I suppose we all have those funny days where everything goes right, where the sun shines, where the company is just
right, and the beer is icy cold.
Last Friday started off right for me when I stepped out of the shower, and the kitten stepped into it. She made a pretty show of delicately shaking a few drops of water off her little paws, while temptation
built in me. No, I mustn’t. Yes,
I must. A woman’s gotta do what a woman’s gotta do, I thought, and
turned the cold shower back on. Exit one soaked cat, dripping all the way, at
warp speed.
This was our Mandurah trip day, officially a visit to our publisher, but we treated that as secondary to the real purpose
of the day, having fun!
Beryl was the first to arrive, bringing me a gift, a calendar full of naked women.
Well, I said it was a funny kind of day!
Tony arrived shortly thereafter, with June and Cathy, and we set off for Mandurah. Forty-five non-stop-chat minutes later, we parked on the waterfront for morning tea, where we astounded
Tony with our organisation skills. Looking at the selection of cake, tea and
coffee with separate containers of both milk and sugar, I think he was being a little facetious when he asked if we even had
a teaspoon, but we floored him by offering him a choice of two! Then followed
visits to the public toilets, in batches, which set the tone for the rest of the day.
After a productive hour with our publisher Dave Bowen, we went hunting lunch.
We ran down our prey at a place called Kingswest, right on the waterfront. For
$9.80 we bought the right to eat all we could, and we were well up to the challenge.
I think we managed an average of four courses each, including multiple desserts, followed by coffee. Visits to the toilets in pairs occurred during the meal, and we realised that Tony was getting the hang
of things when he announced that he was going to visit the toilet, and did anybody else want to come along!
Lots of club business was discussed, and controversial ideas were raised and shot down, voices rose, but tempers didn’t,
and the day continued in a harmonious manner. That is until we tried to find
the Miami Tavern, which had been one of the inducements we had used to persuade Tony to tag along with a bunch of women.
Either the tavern had heard us coming and had hidden itself in self-preservation, or our navigators were already drunk,
so we had to abandon that project.
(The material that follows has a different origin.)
Estimates, from a fitted model

At 300 K, Zn2CO4 has an ML-estimated high-frequency dielectric constant of 2.90.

Instead Tony took us to an English pub in
the middle of nowhere, where Tony had the divil of a time getting his gums around a Guinness.
The barman was still hooking up the barrel to the pipes, or whatever the technical term is, and he had to wait for
a while. Tony used this waiting time to good advantage by convincing June and
Beryl that because we were in an English pub, they refused to serve an Irishman. We
grabbed June just before she found a shillelagh to take to the barmaid, and made her aware of Tony’s blarney. If she’d found the shillelagh, she’d have turned it on Tony!
The rest of the journey home was pretty uneventful, though very talkative, and I swear I distinctively heard a
sigh of relief as Tony dropped Beryl and I off at my place!
Roll on the next trip!
P.S. Oh yes, the book is coming along well, and if Dave can swing a good
deal for us, we can have two hundred copies, with 180 pages plus a glossy cover in colour, some time during February.